→ **What this exercise asks**:
a. From the agreement definitions below, list every type of right that follows the words "including but not limited to" in the definition of "Intellectual Property".
b. Use the agreement definitions to answer these questions briefly.
(i) Which section of the Agreement describes the "Development Services"?
(ii) Who must sign the writing that designates subroutines as "Generic Modules"?
(iii) What identifies the "Web Site"?

→ **Given passage**:
↓

B. "Software" means the ADVANCED WEB SOLUTIONS LLC e-Commerce software, current release version, including any updates provided by ADVANCED WEB SOLUTIONS LLC, and ADVANCED WEB SOLUTIONS LLC's proprietary technology and source code.

C. "Development Services" means the services described in Section 2 of this Agreement.

D. "Customer's Content" means any computer programs, designs, data, video or audio materials, graphics or other materials provided by Customer to ADVANCED WEB SOLUTIONS LLC pursuant to this Agreement. Customer's Content includes, but is not limited to, end user data collected by Customer, and information regarding merchandise or services sold by Customer through its Web Site.

E. "Custom Work Product" means all designs, discoveries, inventions, products, computer programs, procedures, improvements, developments, drawings, notes, documents, information, and materials made, conceived, or developed by ADVANCED WEB SOLUTIONS LLC after the Effective Date on behalf of Customer in furtherance of the Web Site or other Services provided to Customer under the terms of this Agreement, and paid for by Customer. Custom Work Product does not include any preexisting software owned by ADVANCED WEB SOLUTIONS LLC, or any Customer Content or any third party software products incorporated into the Custom Work Product.

F. "Generic Modules" means discrete computer program subroutines that are not specific to the functions of the Custom Work Product but are useful generally in ADVANCED WEB SOLUTIONS LLC's business and that are designated as "Generic Modules" in writing signed by both parties.

G. "ADVANCED WEB SOLUTIONS LLC Technology" means any and all existing software, technology, know how, algorithms, procedures, techniques, and solutions associated with the use, design, development, testing, and distribution of the Custom Work Product and improvements to such existing software and related technology, which technology is owned by ADVANCED WEB SOLUTIONS LLC or its suppliers and used by ADVANCED WEB SOLUTIONS LLC in the development effort hereunder.

H. "Intellectual Property" means intellectual property or proprietary rights, including but not limited to copyright rights, moral rights, patent rights (including patent applications and disclosures), rights of priority, mask work rights, and trade secret rights, recognized in any country or jurisdiction in the world.

I. "Web Site" means Customer's Internet presence, identified by the domain name provided by Customer.

J. "Hosting Services" means the services described in Section 3 of this Agreement.

K. "ADVANCED WEB SOLUTIONS LLC's Content" means any and all material developed by ADVANCED WEB SOLUTIONS LLC and made available for use by Customer, including any designing of Customer's Web Site, and templates prepared by ADVANCED WEB SOLUTIONS LLC for use by Customer.

↑

→ **Given entries**:

↓

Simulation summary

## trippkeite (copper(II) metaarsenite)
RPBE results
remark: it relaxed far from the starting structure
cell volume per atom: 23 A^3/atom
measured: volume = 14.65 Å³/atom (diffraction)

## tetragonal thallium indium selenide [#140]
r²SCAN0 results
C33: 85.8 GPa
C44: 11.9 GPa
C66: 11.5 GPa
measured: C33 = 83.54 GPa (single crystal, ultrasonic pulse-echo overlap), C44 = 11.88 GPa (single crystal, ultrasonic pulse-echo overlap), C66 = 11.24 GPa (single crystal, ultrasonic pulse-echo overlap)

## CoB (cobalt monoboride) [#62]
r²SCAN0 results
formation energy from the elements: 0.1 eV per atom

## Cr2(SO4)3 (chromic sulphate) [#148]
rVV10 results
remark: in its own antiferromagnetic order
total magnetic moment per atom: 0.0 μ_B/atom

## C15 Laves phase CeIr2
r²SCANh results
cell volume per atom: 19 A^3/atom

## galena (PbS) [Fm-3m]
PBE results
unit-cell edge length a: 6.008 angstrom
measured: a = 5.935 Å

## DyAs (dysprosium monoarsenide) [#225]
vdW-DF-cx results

↑
↓

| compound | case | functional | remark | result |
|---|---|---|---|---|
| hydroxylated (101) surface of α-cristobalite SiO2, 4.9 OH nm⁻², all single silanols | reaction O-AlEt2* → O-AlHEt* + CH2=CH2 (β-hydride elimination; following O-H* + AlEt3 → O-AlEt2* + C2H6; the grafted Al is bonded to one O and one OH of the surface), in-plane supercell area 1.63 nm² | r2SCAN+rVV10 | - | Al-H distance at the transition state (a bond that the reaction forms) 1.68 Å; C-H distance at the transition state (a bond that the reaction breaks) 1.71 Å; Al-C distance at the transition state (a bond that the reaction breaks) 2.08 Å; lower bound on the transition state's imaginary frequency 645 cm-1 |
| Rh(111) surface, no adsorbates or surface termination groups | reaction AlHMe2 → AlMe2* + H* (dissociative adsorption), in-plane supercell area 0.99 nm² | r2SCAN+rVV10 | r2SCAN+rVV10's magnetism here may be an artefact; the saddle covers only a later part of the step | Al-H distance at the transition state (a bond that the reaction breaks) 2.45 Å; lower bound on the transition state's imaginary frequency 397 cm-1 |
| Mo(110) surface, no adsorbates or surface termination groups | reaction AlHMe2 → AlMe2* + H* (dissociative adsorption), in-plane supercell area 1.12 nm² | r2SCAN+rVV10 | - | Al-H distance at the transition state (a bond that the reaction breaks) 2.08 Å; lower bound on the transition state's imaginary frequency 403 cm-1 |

↑
↓

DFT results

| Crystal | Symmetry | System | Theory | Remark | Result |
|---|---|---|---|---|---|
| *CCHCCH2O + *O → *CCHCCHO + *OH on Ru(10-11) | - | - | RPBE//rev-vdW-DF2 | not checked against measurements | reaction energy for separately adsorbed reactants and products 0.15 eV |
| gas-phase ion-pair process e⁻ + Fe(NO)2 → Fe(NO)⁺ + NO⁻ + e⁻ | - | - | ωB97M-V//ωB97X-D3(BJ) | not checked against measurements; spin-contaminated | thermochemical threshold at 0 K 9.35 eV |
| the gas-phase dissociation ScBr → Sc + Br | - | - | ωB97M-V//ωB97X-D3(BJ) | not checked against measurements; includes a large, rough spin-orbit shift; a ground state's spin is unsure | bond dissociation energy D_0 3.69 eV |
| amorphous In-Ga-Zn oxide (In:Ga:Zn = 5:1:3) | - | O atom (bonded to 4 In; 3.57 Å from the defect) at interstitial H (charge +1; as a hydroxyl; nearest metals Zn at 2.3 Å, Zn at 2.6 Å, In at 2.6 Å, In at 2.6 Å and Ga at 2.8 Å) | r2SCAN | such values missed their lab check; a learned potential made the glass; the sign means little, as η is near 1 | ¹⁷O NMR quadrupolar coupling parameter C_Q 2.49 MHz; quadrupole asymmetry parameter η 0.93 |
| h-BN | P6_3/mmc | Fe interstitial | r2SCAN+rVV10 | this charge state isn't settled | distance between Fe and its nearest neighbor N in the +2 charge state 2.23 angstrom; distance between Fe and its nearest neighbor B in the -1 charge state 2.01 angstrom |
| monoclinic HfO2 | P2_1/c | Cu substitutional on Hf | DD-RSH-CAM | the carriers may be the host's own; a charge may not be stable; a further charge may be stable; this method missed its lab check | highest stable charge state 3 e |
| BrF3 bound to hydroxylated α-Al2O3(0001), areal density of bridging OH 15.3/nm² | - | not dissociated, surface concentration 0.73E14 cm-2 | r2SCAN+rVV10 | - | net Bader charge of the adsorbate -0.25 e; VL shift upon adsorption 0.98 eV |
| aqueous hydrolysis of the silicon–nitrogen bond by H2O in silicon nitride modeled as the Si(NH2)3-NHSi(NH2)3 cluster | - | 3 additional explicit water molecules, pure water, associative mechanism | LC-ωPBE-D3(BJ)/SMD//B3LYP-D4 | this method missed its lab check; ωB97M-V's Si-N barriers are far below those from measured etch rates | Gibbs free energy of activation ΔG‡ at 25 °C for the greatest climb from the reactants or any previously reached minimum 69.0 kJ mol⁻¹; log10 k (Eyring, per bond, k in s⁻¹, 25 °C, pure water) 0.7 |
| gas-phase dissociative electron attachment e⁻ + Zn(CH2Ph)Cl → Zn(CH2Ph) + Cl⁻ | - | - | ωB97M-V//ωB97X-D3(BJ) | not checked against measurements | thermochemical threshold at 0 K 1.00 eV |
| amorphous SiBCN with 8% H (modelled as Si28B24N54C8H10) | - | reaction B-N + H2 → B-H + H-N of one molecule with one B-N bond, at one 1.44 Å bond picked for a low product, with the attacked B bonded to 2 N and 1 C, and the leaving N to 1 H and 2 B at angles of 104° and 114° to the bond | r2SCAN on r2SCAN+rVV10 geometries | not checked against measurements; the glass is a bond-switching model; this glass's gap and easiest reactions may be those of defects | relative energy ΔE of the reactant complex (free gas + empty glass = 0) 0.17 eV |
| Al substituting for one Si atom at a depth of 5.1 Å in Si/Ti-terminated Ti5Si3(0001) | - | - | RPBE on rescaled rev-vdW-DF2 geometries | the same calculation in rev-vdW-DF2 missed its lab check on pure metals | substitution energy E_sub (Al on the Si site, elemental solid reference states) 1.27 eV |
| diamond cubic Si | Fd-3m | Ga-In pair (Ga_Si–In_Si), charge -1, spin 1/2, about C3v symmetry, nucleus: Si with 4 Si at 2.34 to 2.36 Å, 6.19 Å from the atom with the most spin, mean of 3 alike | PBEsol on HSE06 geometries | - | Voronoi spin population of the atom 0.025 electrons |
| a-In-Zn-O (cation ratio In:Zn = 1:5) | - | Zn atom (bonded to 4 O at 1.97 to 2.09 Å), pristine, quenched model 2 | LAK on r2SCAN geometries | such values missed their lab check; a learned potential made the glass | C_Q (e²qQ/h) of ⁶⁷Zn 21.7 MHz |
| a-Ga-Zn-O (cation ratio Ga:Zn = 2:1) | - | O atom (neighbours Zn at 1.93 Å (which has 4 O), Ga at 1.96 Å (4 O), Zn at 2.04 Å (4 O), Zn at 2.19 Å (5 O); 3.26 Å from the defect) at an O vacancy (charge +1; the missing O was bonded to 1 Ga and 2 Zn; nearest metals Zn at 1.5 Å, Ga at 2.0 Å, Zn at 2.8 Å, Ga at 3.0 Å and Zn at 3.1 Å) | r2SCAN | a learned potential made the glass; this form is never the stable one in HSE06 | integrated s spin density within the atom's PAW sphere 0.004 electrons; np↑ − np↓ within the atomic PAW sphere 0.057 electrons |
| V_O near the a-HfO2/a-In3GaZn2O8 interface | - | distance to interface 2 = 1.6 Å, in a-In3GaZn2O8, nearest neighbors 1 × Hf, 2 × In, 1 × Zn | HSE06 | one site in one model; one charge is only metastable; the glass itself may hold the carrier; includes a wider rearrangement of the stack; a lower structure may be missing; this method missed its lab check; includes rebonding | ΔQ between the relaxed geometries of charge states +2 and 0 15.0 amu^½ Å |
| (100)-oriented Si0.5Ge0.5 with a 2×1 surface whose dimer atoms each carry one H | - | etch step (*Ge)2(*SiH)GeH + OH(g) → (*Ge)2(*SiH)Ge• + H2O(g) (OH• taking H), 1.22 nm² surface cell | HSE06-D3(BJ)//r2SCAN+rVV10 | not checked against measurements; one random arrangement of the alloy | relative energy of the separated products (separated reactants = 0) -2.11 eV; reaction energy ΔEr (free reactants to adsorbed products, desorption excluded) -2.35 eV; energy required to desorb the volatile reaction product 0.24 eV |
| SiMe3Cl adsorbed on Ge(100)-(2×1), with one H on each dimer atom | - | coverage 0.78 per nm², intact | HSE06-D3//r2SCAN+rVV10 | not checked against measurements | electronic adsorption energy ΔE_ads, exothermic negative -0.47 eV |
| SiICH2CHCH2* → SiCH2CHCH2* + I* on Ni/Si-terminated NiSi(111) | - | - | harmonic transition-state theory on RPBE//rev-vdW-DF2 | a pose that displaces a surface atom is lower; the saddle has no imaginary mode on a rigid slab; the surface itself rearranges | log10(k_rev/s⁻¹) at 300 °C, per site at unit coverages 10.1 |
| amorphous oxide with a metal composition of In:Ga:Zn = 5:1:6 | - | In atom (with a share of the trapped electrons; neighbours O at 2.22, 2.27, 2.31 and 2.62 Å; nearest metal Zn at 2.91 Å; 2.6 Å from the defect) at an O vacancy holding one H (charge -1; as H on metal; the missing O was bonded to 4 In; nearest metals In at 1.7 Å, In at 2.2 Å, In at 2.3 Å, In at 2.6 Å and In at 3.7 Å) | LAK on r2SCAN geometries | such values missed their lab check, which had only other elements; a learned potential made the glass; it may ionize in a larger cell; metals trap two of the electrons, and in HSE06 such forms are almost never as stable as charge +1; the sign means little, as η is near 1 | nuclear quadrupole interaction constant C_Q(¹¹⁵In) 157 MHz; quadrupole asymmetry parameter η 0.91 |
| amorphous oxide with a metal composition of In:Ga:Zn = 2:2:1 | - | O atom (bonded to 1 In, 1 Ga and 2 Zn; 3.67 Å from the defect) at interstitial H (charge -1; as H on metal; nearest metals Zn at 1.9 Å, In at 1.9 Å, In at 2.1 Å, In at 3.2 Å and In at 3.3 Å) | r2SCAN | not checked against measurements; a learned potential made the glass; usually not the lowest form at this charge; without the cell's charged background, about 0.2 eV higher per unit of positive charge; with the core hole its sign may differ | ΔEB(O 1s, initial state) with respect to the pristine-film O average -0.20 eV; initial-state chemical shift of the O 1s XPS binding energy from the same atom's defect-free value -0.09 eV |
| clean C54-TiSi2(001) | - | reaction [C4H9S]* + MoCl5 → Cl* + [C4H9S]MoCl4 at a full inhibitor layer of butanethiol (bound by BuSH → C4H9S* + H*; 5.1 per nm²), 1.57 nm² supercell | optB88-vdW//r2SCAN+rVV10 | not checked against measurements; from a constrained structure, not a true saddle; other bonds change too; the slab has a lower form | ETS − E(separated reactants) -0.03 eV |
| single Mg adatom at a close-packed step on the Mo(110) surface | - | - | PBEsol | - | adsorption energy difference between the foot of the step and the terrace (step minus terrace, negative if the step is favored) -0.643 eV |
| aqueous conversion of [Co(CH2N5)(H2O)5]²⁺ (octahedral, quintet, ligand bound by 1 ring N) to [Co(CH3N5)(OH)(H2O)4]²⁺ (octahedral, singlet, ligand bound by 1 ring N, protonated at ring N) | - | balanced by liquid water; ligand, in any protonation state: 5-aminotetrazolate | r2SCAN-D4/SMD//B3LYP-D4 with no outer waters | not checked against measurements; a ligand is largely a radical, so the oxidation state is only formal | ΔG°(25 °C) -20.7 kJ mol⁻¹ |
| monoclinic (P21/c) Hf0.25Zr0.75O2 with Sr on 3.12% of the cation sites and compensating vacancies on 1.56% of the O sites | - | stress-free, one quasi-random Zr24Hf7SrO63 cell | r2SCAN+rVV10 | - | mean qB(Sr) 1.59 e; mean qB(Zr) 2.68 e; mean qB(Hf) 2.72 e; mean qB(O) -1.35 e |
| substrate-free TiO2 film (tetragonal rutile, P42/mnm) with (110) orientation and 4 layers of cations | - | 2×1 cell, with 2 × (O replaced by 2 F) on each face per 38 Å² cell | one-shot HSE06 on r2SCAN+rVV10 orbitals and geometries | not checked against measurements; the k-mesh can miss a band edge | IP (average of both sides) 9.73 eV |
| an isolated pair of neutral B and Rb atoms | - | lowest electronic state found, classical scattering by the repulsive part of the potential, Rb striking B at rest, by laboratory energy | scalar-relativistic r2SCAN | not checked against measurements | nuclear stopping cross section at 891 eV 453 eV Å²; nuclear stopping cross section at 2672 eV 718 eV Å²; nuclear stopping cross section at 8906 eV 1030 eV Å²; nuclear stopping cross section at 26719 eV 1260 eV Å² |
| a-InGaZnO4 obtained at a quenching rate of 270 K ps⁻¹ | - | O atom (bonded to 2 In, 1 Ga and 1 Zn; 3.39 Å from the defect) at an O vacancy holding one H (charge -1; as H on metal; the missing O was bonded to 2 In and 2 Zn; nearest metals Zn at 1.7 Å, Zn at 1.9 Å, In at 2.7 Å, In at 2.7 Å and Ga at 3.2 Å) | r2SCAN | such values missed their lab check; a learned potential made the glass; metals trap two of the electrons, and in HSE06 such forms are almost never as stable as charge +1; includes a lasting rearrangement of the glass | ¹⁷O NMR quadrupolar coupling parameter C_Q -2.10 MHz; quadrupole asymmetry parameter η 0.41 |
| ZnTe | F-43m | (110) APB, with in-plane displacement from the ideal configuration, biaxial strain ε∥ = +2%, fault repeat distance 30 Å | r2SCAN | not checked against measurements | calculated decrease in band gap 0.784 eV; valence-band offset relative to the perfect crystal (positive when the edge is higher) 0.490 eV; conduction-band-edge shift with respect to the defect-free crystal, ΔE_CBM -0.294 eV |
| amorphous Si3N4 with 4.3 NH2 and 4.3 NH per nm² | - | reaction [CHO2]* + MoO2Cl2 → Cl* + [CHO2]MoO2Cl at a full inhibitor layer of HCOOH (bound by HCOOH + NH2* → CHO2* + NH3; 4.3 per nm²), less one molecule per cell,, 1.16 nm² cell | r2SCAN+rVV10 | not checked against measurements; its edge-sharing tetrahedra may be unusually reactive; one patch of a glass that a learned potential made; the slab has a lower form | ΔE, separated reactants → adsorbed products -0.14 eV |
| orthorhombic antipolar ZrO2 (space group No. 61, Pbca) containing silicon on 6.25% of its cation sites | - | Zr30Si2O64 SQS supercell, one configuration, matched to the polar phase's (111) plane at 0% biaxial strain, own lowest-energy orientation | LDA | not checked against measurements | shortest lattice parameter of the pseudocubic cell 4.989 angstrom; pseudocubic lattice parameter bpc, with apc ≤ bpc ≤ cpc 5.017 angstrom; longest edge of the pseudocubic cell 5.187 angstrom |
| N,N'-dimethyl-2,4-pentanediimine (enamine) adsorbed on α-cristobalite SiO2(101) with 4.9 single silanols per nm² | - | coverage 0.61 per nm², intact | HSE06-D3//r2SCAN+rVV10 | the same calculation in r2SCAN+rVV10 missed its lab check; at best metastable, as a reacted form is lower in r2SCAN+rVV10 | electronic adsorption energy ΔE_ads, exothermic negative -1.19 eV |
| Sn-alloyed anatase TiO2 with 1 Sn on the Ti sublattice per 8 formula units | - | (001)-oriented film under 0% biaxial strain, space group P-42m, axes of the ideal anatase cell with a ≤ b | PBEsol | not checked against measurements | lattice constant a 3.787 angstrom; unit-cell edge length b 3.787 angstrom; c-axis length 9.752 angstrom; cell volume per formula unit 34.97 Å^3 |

↑

→ **Answers per task**:
a.
- copyright rights
- moral rights
- patent rights (including patent applications and disclosures)
- rights of priority
- mask work rights
- trade secret rights

b.
(i) Section 2
(ii) Both parties
(iii) The domain name provided by Customer